The rest of us are stuck in places where it is too hot in the summer and too cold in the winter. Or too cold or too hot all the time. Everyone tries to convince themselves that it’s not so bad, that they would never live anywhere else because there is no place like home. I talk to people all the time who say they would never move to Florida or Arizona. “We’re not Florida people,” they say. “We like the four seasons.” I run into them a year later and they’re as tan as Louis Vuitton bag and they’ve bought a place in Sarasota or Tempe.
“I thought you weren’t snowbird people?”
“Oh, we didn’t move for the weather. We just want to be close to the grandkids.”
“But your grandkids live in Winnipeg.”
“Yes, now they have a place to come visit us in the winter.”

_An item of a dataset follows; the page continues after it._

Compound & Space group & System & Theory & Remark & min eig(Pij), elastic dipole tensor, q = -2, EF − E_VBM = 0 (positive for expansion) [eV] & Intermediate principal value of the elastic dipole tensor (positive = expansive) for charge state -2, Fermi level at the VBM [eV] & Largest principal elastic dipole component, q = -2, Fermi level referenced to and set at the VBM (positive sign for lattice dilation) [eV] \\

My cousin Louise calls me from Saute Pan Valley in the middle of the Southwestern desert where she lives year round. She says it’s really not so bad in the summer.
“It’s not the heat, it’s the humidity.”
I hate to break it to her, but it is the heat. Trust me, you can burn a tray of cookies to a flaming crisp in a very dry heat. I did use a pitcher of humidity to put them out, though.

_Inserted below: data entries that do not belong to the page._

{"compound": "Ga8TeSe7", "space_group": "P3m1", "method": "B3LYP+SOC", "computed band gap [eV]": 1.40}
{"compound": "FeCoS2", "space_group": "P-4m2", "method": "rVV10", "density of states within about 0.2 eV of the Fermi level [states/eV per atom]": 0.455, "mean Fermi velocity [10⁵ m/s]": 3.565, "shear modulus (Hill average) [GPa]": 32.88, "Young's modulus (Hill average) [GPa]": 82.38, "elastic constant C11 [GPa]": 180.2, "elastic constant C12 [GPa]": 80.06}
{"compound": "MoPd3", "space_group": "I4/mmm", "method": "r²SCAN", "density of states within about 0.2 eV of the Fermi level [states/eV per atom]": 0.709, "mean Fermi velocity [10⁵ m/s]": 4.013, "shear modulus (Hill average) [GPa]": 95.23, "Young's modulus (Hill average) [GPa]": 251.2, "elastic constant C11 [GPa]": 311.5, "elastic constant C12 [GPa]": 206.7}
{"compound": "Ti2Cu3Ga", "space_group": "P4/mmm", "system": "lattice fixed to that of Ti2Ru3Ga", "method": "r2SCAN+SOC", "magnetic moment [μB/atom]": 0.26}
{"compound": "Ti2TaC3", "space_group": "P-3m1", "method": "RPA@r2SCAN", "remark": "doubtful: it includes the strain energy of another functional's geometry", "formation energy [eV/atom]": -0.90}
{"compound": "NaK2I3", "space_group": "I4/mmm", "method": "r²SCAN", "lowest optical phonon at the zone centre (negative if imaginary) [cm⁻¹]": 28.27, "mean electronic relative permittivity": 2.849, "long-wavelength refractive index (mean over directions)": 1.688, "birefringence (extraordinary less ordinary index)": -0.002}
{"compound": "La3SnO", "space_group": "Pm-3m", "method": "r²SCAN", "volume [Å³/atom]": 25.9}
{"compound": "stannite Cu2CdSnTe4", "method": "r2SCANh", "computed smallest direct gap [eV]": 0.710}
{"compound": "fluorite-type LuH2", "system": "under +4.5% shear between [001] and [110]", "method": "rSCAN", "density of states within about 0.2 eV of the Fermi level [states/eV per atom]": 0.181, "mean Fermi velocity [10⁵ m/s]": 7.666, "energy relative to the unstrained cell [meV/atom]": 5.559, "shear stress [GPa]": 3.832}
{"compound": "Eu4Sb2O", "space_group": "I4/mmm", "method": "PBEsol", "magnetic moment [μB/atom]": 4.00}
{"compound": "LiScCu4", "space_group": "F-43m", "method": "PET-OMAD-S (machine-learned potential)", "shear modulus (Hill average) [GPa]": 44.18, "Young's modulus (Hill average) [GPa]": 115.5, "elastic constant C11 [GPa]": 145.1, "elastic constant C12 [GPa]": 77.02, "elastic constant C44 [GPa]": 52.61, "Poisson's ratio (Hill average)": 0.307}
{"compound": "Hf6PtAl2", "space_group": "P-62m", "system": "pressurized to 4 GPa", "method": "PBEsol", "density of states within about 0.2 eV of the Fermi level [states/eV per atom]": 0.841}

Saute Pan Valley is east of Near Death Valley and south of Heat Stroke Valley. There is no water within 500 miles in any direction. It was founded in 1992 and now has a population of 250,000.
Since the weather is wonderful in the Saute Pan Valley from October to March, Louise has brainwashed herself into thinking it’s also wonderful in July. It is not, unless you are a Gila monster or a roadrunner. Louise used to be a blonde from Wisconsin who had skin the color of a Band Aid. After living in Phoenix for 10 years, she’s more the color of crispy bacon fat. She doesn’t seem to notice difference.
“Haven’t you ever heard of sunscreen?” I asked.
“I’m their biggest customer,” she said. “I buy it by the gallon. Otherwise my skin would be as tough as a cowhand’s.” Yeah, not smooth like beef jerky the way it is now. The good news is that she doesn’t have to file her nails anymore. Just scratching the back of her neck a few times a week must keep them smooth and snag free.
I won’t bring up the time she burned the back of her thighs sliding onto a hot car seat while wearing shorts. We pretend not to notice the skin grafts. For weeks her car smelled like there was someone grilling a steak in the back seat. She’s started keep a cooler with ice in the car so any fresh food she buys wouldn’t cook between the time she turns the key and they time the air conditioning kicks in. In those 35 seconds, butter could melt, milk could curdle, lettuce could wilt. For six months she dashes from her door to the car before the sun can hammer her into the ground.
But when she calls me to wish me Merry Christmas from deck of her pool, when she tells me she’s grilling hamburgers outdoors in February while I’m watching the snowplow go by, when I realize she’s using sunscreen in March, I start to wonder how much I really like four seasons. Maybe two is enough.